Theoretically, intelligence and counter-intelligence agencies are essentially different bodies equally ensuring the national security of the country. Indeed, counter-intelligence itself very often made major contributions of vital information and assessments to the heads of state and the military command. During World War II, for example, the Soviet Union’s military counter-intelligence agency (Smersh), which Stalin made subordinate to himself personally, became an essential source of military and military-political information for the Supreme Commander.

On many occasions, valuable “external” intelligence was provided not only by the KGB’s 1st Main Department, but also the 2nd Main Department, which was officially in charge of counter-intelligence activities alone, as well as the 5th Main Department, which was engaged in “combating ideological subversion.” Therefore, it would be wise for the heads of state not to scorn intelligence which is supplied by counter-intelligence means. On the other hand, any intelligence service performs counter-intelligence functions at the same time in order to ensure its own security, as well as to prevent acts of espionage within its country.

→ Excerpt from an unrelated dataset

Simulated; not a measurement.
{"formula": "Cr2SiO6", "space_group": "Pnnm", "property": "orbital make-up of the electronic states", "method": {"name": "r²SCAN+U (U = 1 eV on Cr), with Löwdin's projections of the states", "program": "our DFT code", "known_error": "In our tests on eleven compounds of Cr to Ni, VASP's U, which acts on other orbitals than our DFT code's, gave the d states 1 to 9 points more of the valence edge, in one made the lowest empty state another band's, and moved the d states' centre up by up to 0.4 eV and the anion's p down by up to 0.6 in the five where those were compared, while another choice of orbitals often changes a share by 10 to 60% of itself."}, "notes": ["Our DFT code projects the states on free atoms' orbitals, made orthogonal by Löwdin's method, and our own script averages over energy, so counts and shares are approximate.", "A shell's centre is the mean energy of the middle 80% of its filled states, over all its element's atoms, and its marks are the means around their 10% and 90% points. Its count includes its share of the bonds, so a formally empty shell has one too.", "What a shell has below the lowest energy that is counted, as in the 2s bands of N, O and F, is left out, so its count can be short.", "Energies are from the Fermi level, and states are counted down to −12 eV. A shell may have gaps between its marks, so its centre is a mean and needn't be a level. Weight in a distant band can pull a mark far out, and the centre too.", "The U lowers the filled states of the shell that it acts on and raises the empty ones, so these figures depend on its size.", "Densities of states are of both spins, and are converged to about 5%, except beside narrow peaks and in dips. Those at the Fermi level are averaged over about 0.1 eV, so beside a steep edge they take in its tail.", "The rest of the states lies in shells that aren't named, such as most elements' outer s, or in no orbital, as between the atoms. Most metals' empty p shells aren't projected on, so their neighbours' counts and shares take in part of that weight.", "The remaining notes are on the crystal's structure and ground state.", "r²SCAN+U can choose the wrong magnetic order, or give one to a crystal that really has none."], "caution": "The crystal's structure or ground state is in some doubt; see the notes after the results.", "values": {"filled_shells": {"Cr 3d": {"electrons_per_atom": 3.9, "centre_eV": -3.32, "lower_mark_eV": -6.5, "upper_mark_eV": -0.9}, "Si 3p": {"electrons_per_atom": 0.8, "centre_eV": -6.0, "lower_mark_eV": -7.0, "upper_mark_eV": -2.9}, "O 2p": {"electrons_per_atom": 4.9, "centre_eV": -3.96, "lower_mark_eV": -6.8, "upper_mark_eV": -1.7}}, "states_at_the_fermi_level_per_eV_per_atom": 0.067, "mean_states_per_eV_per_atom_in_ranges_from_the_fermi_level": {"−1.5 to 0 eV": 0.31, "−0.3 to 0 eV": 0.14, "0 to 0.3 eV": 0.14, "0 to 1.5 eV": 0.15}, "shares_at_the_fermi_level_percent": {"O 2p": 49, "Cr 3d": 47, "Si 3p": 1, "the rest": 3}, "states_at_the_fermi_level_per_eV_per_atom_of_its_element": {"Cr 3d": 0.14, "Si 3p": 0.005, "O 2p": 0.049}}, "structure": {"cell": {"a": 4.515, "b": 4.783, "c": 7.898}, "sites": [["Cr", "4e", 0, 0, 0.1885], ["Si", "2c", 0, 0.5, 0], ["O", "4g", 0.1906, 0.1857, 0], ["O", "8h", 0.2216, 0.6539, 0.163]], "relaxed_in": "r²SCAN+U (U = 1 eV on Cr)", "starting_structure": "a calculated one from the Open Quantum Materials Database"}, "ground_state": {"method": "r²SCAN+U", "program": "our DFT code", "energy_above_hull_meV_per_atom": 95, "magnetic_order": "ferromagnetic"}, "notes_on_the_results": {"notes": ["Within 1.5 eV of the Fermi level the density of states, per eV and atom and averaged over about 0.1 eV, is highest (0.46) at −1.35 eV. Within 1.5 eV of the Fermi level it is lowest (0.000) at the upper end of that range.", "The remaining notes are on the crystal's structure and ground state.", "The electrons with a U may settle in several states, and this is the lowest that a search found in this cell.", "The crystal comes out as a metal with its U, which suits insulators: a U favours moments, and an order of charges or orbitals that would open a gap can be missed."]}, "run_times": {"this_property": ["Our DFT code, r²SCAN+U single point with density of states (18 atoms, 320 k-points, 1,890-point k-mesh for the density of states, spin-polarised): 37 s on 16 vCPUs (AMD EPYC)."]}}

The above activities must be strictly regulated by laws, classified bylaws, the mutual orders of various services and other necessary procedures in order to avoid the redundant duplication of functions (as was stated above, however, this duplication is sometimes inevitable and even necessary). This will also work to prevent unnecessary rivalry or other conflicts which may damage the activities of the secret services.

Drawing specific boundaries between the branches of intelligence and counter-intelligence, as well as between other intelligence services – especially between political intelligence and military strategic intelligence – is a very sensitive task requiring constant supervision from the highest levels of administration, which relies on its intelligence as an invaluable instrument of Russia’s national security policy.